== Page text

Strawberry picking, through a season that lasts more than half the year, is back-breaking work. Workers stoop to pick fruit at the level of their ankles. Strawberries must be hand-picked at the point of ripening, without bruising, and carefully laid in cartons at high speed.

From California they are shipped as far as the UK and Japan. There are stories of sexual harassment, arbitrary sackings and wage cuts, and shots fired over workers' heads. Workers even have been forced to eat green strawberries they picked too early.

The worst abuses are confined to a few growers. But the campaign has caught the imagination of the American press, with its echoes of the civil rights era, when Chavez emerged to champion the poor Spanish-speaking immigrants.

It is believed that at least half the crop workers are illegal, but the union does not ask for papers. Modelled on a successful drive among mushroom pickers last year, if successful, it may swell the UFW's membership by a third. The union's high profile has long depended on the symbolism of the Chavez name rather than due-paying members. But in the waning days of his presidency membership slipped from about 100,000 to a quarter that number.

California's farms depend on cheap migrant labour. Wages have been stagnant, or have fallen, for years; strawberry earnings average about $8,000 a year. But a new breed of better-off worker has also emerged. "In this company we don't need a union," says Jose Sanchez, a home-owner earning up to $15,000 a year as a truck driver on Mrs Miller's farm.

Union officials produced Griselda Ruiz, 18, the mother of a one-year- old boy. She described working for one notorious grower with no breaks and no bathrooms except the bushes, and a foreman who made sexual advances. Jesus Lopez, 43, says his employer has never raised wages beyond $5.50 an hour. He will join the union, even if it costs him and his three sons their jobs.

Antonin C, who says he is 17 but looks three years younger, waits at the corner of a strawberry field for the ride back to his room, shared with five other men, in a dilapidated motel.

A Mixtec Indian from Mexico, he made the journey north about a month ago. The Mixtecs are said to account for a growing number of migrant workers. About a fifth speak no English or Spanish and they often take the lowest-paid jobs.

Antonin holds up a check stub for $150 - pay for a six-day week. He describes a home with seven brothers and sisters in a place where wages were three dollars a day. "With the money we have in Mexico, we don't even have enough to buy clothes," he said.

====

According to the text on strawberry picking, how much does Jose Sanchez earn a year at most as a truck driver on Mrs Miller's farm? Please answer in a few words.

== Excerpted data

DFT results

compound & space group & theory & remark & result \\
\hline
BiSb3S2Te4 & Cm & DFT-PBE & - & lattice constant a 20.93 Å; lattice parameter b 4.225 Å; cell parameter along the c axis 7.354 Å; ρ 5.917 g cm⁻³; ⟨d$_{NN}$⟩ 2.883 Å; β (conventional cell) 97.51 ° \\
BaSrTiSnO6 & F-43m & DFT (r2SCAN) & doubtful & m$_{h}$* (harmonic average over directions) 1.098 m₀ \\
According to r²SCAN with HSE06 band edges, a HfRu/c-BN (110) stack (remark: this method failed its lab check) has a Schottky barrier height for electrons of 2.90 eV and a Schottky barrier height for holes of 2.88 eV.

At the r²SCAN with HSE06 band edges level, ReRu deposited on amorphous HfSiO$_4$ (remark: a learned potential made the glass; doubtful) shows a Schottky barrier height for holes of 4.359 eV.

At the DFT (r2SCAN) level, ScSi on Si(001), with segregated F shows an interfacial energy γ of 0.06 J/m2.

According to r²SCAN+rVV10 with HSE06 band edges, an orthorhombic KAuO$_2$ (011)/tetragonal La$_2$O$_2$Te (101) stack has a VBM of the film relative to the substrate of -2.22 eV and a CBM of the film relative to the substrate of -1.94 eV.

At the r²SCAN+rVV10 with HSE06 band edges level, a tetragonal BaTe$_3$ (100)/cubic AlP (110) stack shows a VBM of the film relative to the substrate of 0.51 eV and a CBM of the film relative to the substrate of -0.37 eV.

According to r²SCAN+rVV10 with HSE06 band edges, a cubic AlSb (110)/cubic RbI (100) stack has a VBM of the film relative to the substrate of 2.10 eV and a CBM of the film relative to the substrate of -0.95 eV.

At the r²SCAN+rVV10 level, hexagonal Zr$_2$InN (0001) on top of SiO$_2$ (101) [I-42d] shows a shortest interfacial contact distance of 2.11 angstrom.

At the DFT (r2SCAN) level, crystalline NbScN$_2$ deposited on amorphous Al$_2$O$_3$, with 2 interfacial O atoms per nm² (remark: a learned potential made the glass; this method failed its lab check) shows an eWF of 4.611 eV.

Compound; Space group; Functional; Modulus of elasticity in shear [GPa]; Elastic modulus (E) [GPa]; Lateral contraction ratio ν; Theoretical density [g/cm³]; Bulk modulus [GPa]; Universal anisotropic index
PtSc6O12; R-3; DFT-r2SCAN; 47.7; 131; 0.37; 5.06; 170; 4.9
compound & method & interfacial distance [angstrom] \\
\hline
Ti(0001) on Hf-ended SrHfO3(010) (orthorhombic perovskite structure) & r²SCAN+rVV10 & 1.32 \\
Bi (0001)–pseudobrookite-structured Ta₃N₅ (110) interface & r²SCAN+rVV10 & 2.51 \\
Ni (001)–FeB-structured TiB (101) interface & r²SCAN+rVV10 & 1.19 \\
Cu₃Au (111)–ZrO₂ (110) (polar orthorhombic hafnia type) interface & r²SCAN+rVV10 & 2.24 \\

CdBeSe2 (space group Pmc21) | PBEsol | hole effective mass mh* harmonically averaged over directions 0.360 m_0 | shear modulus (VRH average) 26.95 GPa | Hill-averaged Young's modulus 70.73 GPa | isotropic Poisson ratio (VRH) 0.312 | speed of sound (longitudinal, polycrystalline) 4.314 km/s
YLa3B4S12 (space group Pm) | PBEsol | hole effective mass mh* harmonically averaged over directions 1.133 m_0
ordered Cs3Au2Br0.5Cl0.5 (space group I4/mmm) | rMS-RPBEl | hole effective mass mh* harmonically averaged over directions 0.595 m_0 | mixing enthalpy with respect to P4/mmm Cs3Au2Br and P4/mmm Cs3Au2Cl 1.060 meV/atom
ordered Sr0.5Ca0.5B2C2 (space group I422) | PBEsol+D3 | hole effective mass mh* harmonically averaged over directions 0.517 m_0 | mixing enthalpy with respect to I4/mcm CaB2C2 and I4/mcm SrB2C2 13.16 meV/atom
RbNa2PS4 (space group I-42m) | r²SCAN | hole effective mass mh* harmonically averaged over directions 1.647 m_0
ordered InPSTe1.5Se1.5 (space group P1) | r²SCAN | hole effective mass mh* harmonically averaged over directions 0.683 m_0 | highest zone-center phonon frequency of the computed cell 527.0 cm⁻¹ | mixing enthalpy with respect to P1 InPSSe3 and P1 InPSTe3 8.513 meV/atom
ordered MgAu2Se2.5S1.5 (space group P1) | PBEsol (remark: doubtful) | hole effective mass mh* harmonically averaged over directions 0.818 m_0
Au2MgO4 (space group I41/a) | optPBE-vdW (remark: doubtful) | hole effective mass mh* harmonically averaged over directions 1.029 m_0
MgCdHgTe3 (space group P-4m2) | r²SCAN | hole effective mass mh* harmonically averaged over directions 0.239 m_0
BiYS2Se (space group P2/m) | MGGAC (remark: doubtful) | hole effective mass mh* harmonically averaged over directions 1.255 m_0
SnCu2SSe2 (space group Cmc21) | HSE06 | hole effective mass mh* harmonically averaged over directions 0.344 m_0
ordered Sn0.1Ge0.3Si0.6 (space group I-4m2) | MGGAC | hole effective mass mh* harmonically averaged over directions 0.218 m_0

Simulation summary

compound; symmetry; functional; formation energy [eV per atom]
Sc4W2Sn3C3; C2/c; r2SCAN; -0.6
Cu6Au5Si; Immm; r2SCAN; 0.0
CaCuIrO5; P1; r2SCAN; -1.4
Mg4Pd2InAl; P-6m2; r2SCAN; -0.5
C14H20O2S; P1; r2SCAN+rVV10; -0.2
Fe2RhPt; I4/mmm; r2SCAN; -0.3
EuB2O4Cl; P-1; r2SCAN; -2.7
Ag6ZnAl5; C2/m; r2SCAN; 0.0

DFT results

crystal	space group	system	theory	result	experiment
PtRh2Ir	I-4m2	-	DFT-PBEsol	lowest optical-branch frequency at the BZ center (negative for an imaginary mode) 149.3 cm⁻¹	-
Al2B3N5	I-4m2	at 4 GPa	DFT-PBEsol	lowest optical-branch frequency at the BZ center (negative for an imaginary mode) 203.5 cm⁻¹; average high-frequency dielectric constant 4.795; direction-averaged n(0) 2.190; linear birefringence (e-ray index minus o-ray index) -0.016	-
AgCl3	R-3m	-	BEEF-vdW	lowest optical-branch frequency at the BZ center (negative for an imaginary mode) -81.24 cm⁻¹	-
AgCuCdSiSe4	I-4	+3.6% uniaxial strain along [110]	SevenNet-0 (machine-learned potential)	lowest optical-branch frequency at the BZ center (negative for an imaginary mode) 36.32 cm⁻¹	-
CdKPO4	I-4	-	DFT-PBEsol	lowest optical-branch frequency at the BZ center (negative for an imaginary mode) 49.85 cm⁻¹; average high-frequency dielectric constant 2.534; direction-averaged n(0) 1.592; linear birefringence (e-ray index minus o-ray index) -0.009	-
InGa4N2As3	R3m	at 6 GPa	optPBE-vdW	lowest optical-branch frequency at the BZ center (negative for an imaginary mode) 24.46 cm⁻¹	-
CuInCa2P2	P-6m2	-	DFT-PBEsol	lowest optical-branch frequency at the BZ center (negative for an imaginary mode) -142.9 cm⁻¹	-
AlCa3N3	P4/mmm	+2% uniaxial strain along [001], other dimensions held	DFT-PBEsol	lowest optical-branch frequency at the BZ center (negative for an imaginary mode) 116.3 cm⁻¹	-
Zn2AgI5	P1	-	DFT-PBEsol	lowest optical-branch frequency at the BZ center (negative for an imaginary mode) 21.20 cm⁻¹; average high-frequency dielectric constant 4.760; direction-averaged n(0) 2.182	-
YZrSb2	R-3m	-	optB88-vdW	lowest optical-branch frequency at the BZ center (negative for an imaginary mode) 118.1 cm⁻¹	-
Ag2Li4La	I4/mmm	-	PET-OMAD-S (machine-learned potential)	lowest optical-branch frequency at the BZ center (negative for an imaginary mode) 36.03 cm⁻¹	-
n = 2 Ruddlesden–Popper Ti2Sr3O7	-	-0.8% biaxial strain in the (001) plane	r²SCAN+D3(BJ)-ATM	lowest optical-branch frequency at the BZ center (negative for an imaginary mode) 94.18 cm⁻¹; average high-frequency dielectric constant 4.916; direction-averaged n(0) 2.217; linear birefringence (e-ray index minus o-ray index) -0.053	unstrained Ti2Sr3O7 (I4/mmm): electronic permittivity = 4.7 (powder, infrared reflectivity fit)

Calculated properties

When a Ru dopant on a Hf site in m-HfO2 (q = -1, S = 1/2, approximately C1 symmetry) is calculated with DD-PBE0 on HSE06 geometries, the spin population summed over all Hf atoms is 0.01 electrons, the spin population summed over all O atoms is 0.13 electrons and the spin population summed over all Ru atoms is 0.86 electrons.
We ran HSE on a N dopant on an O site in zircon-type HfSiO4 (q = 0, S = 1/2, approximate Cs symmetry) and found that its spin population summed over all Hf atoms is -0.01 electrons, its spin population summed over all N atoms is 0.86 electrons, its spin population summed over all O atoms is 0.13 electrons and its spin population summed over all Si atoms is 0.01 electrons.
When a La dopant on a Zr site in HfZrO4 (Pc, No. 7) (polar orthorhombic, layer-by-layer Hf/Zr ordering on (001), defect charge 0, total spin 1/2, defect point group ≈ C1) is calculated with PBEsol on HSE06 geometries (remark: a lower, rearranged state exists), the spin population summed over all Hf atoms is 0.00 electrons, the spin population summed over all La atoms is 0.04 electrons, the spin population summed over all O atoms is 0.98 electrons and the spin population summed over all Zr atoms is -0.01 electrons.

====

• _Exercise solution_:
Up to $15,000 a year.